== REQUIREMENT ==
List the lines of this listing that hold the word "PBEsol".
++++++++++++++++++++
PBE run on Ca4SiIBr3 (P-43m, no. 215) finished: volume = 38.5 A^3/atom
SevenNet-0 (machine-learned potential) run on Pb5CdS6 (C2/m) finished: minimum optical phonon frequency ω_min at the Γ point (imaginary modes negative) = 11.26 cm^-1
PBE+D3(BJ) run on Ga6In2Te3Se5 (P3m1, no. 156) finished: electron effective mass m* = 0.07 mₑ
PBEsol run on NaCuVO4 (Cmcm) finished: volume = 11.8 A^3/atom
r2SCAN run on chalcopyrite MgSiN2 (I-42d), +1.6% uniaxial strain along [001] finished: volume = 10.6 A^3/atom
LDA run on rutile HfO2 (P42/mnm) (remark: without LO-TO splitting) finished: highest Γ-point phonon frequency = 818 cm^-1 [experiment: HfO2 (P21/c): highest zone-centre phonon 773 cm⁻¹ (Raman scattering)]
r2SCAN run on TlCsCl3 (Fm-3m, no. 225), uniaxial strain ∥ [110]: -1% (remark: doubtful) finished: hole effective mass (harmonic mean over directions) = 0.608 mₑ
PBEsol run on WCrN2 (Pmm2, no. 25), uniaxial strain ∥ [010]: +2% finished: density of states within about 0.2 eV of the Fermi energy = 0.639 states/eV per atom, ⟨v_F⟩ = 3.351 10⁵ m/s, strain energy E_s = 6.812 meV per atom, tension-positive uniaxial stress = 11.86 GPa
MACE-MPA-0 (machine-learned potential) run on Ti2ZrPb3O9 (P-3m1, no. 164) finished: minimum optical phonon frequency ω_min at the Γ point (imaginary modes negative) = -127.8 cm^-1
revTPSS run on NbHfAl4C5 (R3m, no. 160) (remark: doubtful: it includes the strain energy of another functional's geometry) finished: ΔE_f = -0.42 eV atom⁻¹
EAM (force field) run on Ta6Ti (R-3, no. 148) finished: G_VRH = 62.57 GPa, E_Hill = 167.6 GPa, elastic modulus C11 = 269.0 GPa, elastic modulus C12 = 130.6 GPa, elastic modulus C13 = 118.5 GPa, elastic modulus C33 = 286.8 GPa
PBE+U run on CoK2F4 (Fmmm, no. 69) finished: calculated band gap E_g = 0.00 eV
PBEsol run on InMn2Sb (P-6m2, no. 187) finished: density = 7.986 g/cc, mean nearest-neighbour distance = 2.651 Å, a-axis lattice constant = 5.320 Å, unit-cell parameter c = 8.817 Å, Mn-site bond length averaged over the 10 nearest neighbours = 2.671 Å
r2SCAN run on Co2MoGe (Fm-3m, no. 225) (remark: doubtful) finished: volume = 12.7 A^3/atom
PBE run on CaIrS2O (Cmcm), at 5 GPa finished: volume = 15.7 A^3/atom
r2SCAN run on VAlO3 (R3c, no. 161) (remark: doubtful: it includes the strain energy of another functional's geometry) finished: ΔE_f = -2.91 eV atom⁻¹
++++++++++++++++++++
== WRITTEN RESPONSE ==
PBEsol run on NaCuVO4 (Cmcm) finished: volume = 11.8 A^3/atom
PBEsol run on WCrN2 (Pmm2, no. 25), uniaxial strain ∥ [010]: +2% finished: density of states within about 0.2 eV of the Fermi energy = 0.639 states/eV per atom, ⟨v_F⟩ = 3.351 10⁵ m/s, strain energy E_s = 6.812 meV per atom, tension-positive uniaxial stress = 11.86 GPa
PBEsol run on InMn2Sb (P-6m2, no. 187) finished: density = 7.986 g/cc, mean nearest-neighbour distance = 2.651 Å, a-axis lattice constant = 5.320 Å, unit-cell parameter c = 8.817 Å, Mn-site bond length averaged over the 10 nearest neighbours = 2.671 Å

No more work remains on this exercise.